At the age of six, Goldmann moved with his parents to Frankfurt. In 1911, while still in high school, he and his father attended the Tenth Zionist Congress in Basel, Switzerland. In 1913, he visited Palestine for four months, eventually publishing his impressions of the adventure in his book Eretz Israel: Travel letters from Palestine at the age of 18.
After he was stripped of his German citizenship in 1935, Goldmann became a citizen of Honduras. He was a vocal and ardent supporter of the idea of establishing a Jewish state alongside an Arab one in Palestine, arguing that independence and the creation of a “a viable Jewish state in an adequate area of Palestine" was more important than controlling a specific territory.
Following the death of WJC founding President Rabbi Stephen S. Wise in 1949, Goldmann took over as president of the World Jewish Congress. From 1951 he also served as chairman of the Executive Committee of the Jewish Agency and the driving force behind the establishment of the Claims Conference, and he negotiated an agreement with the West German government for reparations.
After the founding of the Claims Conference, Israeli Prime Minister David Ben-Gurion wrote to Goldmann, “For the first time in the history of the Jewish people, oppressed and plundered for hundreds of years…the oppressor and plunderer has had to hand back some of the spoil and pay collective compensation for part of the material losses.”

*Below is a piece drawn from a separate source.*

Neural-network predictions for possibly hypothetical materials (not simulated directly).

According to ML-r2SCAN+rVV10, amorphous TaO$_{0.814}$N$_{1.124}$ (remark: a learned potential made the glass) has a per-atom formation energy of -2.00 eV atom⁻¹. According to ML-HSE06 on a learned potential's paths, Cs vacancy (V$_\text{Cs}$) diffusion in CrMnCs$_{2}$Se$_{4}$ in Fddd (ion charge: 1, path: the easiest) has a migration energy barrier of 0.43 eV. According to ML-r²SCAN, Y$_{4}$Na$_{3}$C$_{3}$BrO$_{13}$ in P3m1 has an estimated band gap of 4.41 eV. At the ML-r²SCAN level, the Tc_Gd–Gd_Tc double antisite in Tc$_{2}$Gd$_{5}$O$_{12}$ in C2/m (charge: 0) shows an E$_{f}$ (close antisite pair) of 3.11 eV. According to ML-r2SCAN+rVV10, bilayer CaHBr (remark: this method failed a lab check) has a W$_{sep}$ of 0.278 J m-2. According to ML-r2SCAN+rVV10, VBaOF$_{5}$ in R32 (remark: without LO-TO splitting) has an ω$_{max}$(Γ) of 977 cm^-1. According to ML-r²SCAN, GaMn$_{6}$C in R$\bar{3}$ has a shear modulus of elasticity of 67 GPa. According to an ML model of a dielectric-dependent hybrid + spin-orbit coupling, a PbZrO$_{3}$/Ba$_{0.5}$Sr$_{0.5}$Zr$_{0.25}$Sn$_{0.75}$O$_{3}$ heterostructure on a (001) PbZr$_{0.5}$Ti$_{0.5}$O$_{3}$ substrate (remark: this method failed a lab check) has a conduction band offset E$_{c}$(second layer) − E$_{c}$(first layer) of 0.28 eV. According to ML-r2SCAN+rVV10, Au$_{2}$GaNa$_{3}$Cl$_{12}$ in R$\bar{3}$m has an average electron effective mass of 2.59 m_e. At the ML-r2SCAN with HSE06 band edges level, CdTe(001) covered by Hf$_{5}$Si$_{3}$ (remark: this method failed a lab check) shows an electron Schottky barrier of 0.41 eV. According to ML-r²SCAN, HfPbSr$_{2}$S$_{6}$ in C2/m has a valence-band hole effective mass of 0.90 m_e. According to ML-r²SCAN, a dilute Y dopant in hafnium in P6/mmm has a solution energy relative to the elemental solute of 0.57 eV. At the ML-r²SCAN level, NdCuS2 in R-3m shows an electronic contribution to the dielectric constant of 6.13. According to ML-r²SCAN, amorphous SiO2/HfO2 with an oxide layer of 75% Bi and 25% Sn (remark: a learned potential made the glass; this method failed a lab check; the HfO2 is largely crystalline) has a V$_{t}$ shift of -0.538 V. At the ML-r²SCAN level, PdNa$_{2}$H$_{2}$F$_{8}$ in C2/m shows a valence-band hole effective mass of 10.4 m_e. According to ML-r²SCAN, Ba3MgTa2O9 in P-3m1 (temperature: 300) has a r2SCAN-BTE orientationally averaged lattice thermal conductivity at 300 K in the isotopically pure limit of 6.4 W/(m K). At the ML-r²SCAN level, Ru$_{2}$GaInCr$_{2}$Tm$_{2}$ in P1 shows a plasma energy of 1.87 eV. According to ML-r2SCAN+rVV10 with HSE06 band edges, P4/mmm TiAlN2(001) [rock salt (100)] on I-42m Cu2ZnGeSe4(001) (remark: this method failed a lab check) has an electron Schottky barrier of 0.22 eV. At the ML-r2SCAN+rVV10 level, the (111) surface of LaO2Al2 in P4/nmm shows a specific surface energy of 1.05 J m-2. At the ML-r2SCAN+rVV10 level, amorphous Sn44Zn33Ga23 oxide (remark: a learned potential made the glass) shows a per-atom formation energy of -1.76 eV atom⁻¹. At the ML-r2SCAN+rVV10 level, amorphous Si$_{0.52}$Y$_{0.31}$Ca$_{0.17}$O$_{0.702}$N$_{0.648}$ (remark: a learned potential made the glass) shows a Young modulus of 120 GPa. According to ML-HSE06, TiIn$_{3}$MgKSi$_{2}$O$_{12}$ in C2 has an estimated band gap of 4.51 eV. According to ML-r2SCAN+U and HSE06, Ge$_{4}$B$_{2}$Se$_{6}$O$_{25}$ in P$\bar{3}$ has a low-frequency dielectric constant of 7.2. At the ML-r²SCAN level, a pair of Ga_Rh and Rh_Ga antisite defects in ThNiRhGa2 intermetallic in P4/nmm, #129 (charge: 0) shows an E$_{f}$ (close antisite pair) of 0.96 eV. At the ML-r²SCAN level, Cu$_{2}$Ba$_{3}$Si$_{4}$ in C2/m shows a B$_{0}$ of 55 GPa. At the ML-r2SCAN+rVV10 with HSE06 band edges level, R-3m Sb2Te3(0001) on Cmcm SnSe(010) shows a valence band offset E$_{v}$(film) − E$_{v}$(substrate) of -0.29 eV. According to ML-r2SCAN+rVV10 with HSE06 band edges, a substitutional Pt impurity at the Cu site in CuKS in Pnma (remark: further charges may be stable) has a transition level ε(+1/0) measured from the VBM of 0.67 eV. At the ML-r2SCAN+rVV10 level, the (112) surface of RbBa2GeO4F in I4/mcm shows an ionization potential (IP) of 3.80 eV. According to ML-r2SCAN with HSE06's shift, amorphous Al$_{0.46}$Hf$_{0.33}$Zr$_{0.21}$O$_{0.922}$N$_{0.565}$ (remark: a learned potential made the glass; this method failed a lab check) has an estimated Tauc optical gap of 3.68 eV. According to ML-r2SCAN+rVV10, amorphous Ge$_{16}$Te$_{43}$Se$_{41}$ (remark: a learned potential made the glass) has a material density of 4.90 g/cm^3. At the ML-HSE06 level, Ra$_{5}$P$_{3}$O$_{12}$Br in P6$_{3}$/m shows an estimated band gap of 6.10 eV. According to ML-r2SCAN with HSE06 band edges, a S vacancy in GaAlS$_{2}$ in I$\bar{4}$2d (remark: further charges may be stable) has a transition level ε(0/−1) measured from the VBM of 1.94 eV.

From 1956 to 1968, he also served as president of the World Zionist Organization. Goldmann never felt that a Jewish state would answer the needs of all Jews, and that a strong Diaspora would always be a reality, if not an ideal.
Goldmann was buried in Jerusalem's Mount Herzl National Cemetery. He was survived by his wife Alice and his two sons, Guido and Michael.
Upon hearing of his passing, then-Labor Party leader Shimon Peres called Goldmann a man of "rare ability for oratory and brilliant rhetoric. He was at one point the bridge that joined continents and movements in the life of the Zionist movement. He died while seeing the country from an opposing view, but this was his own choice."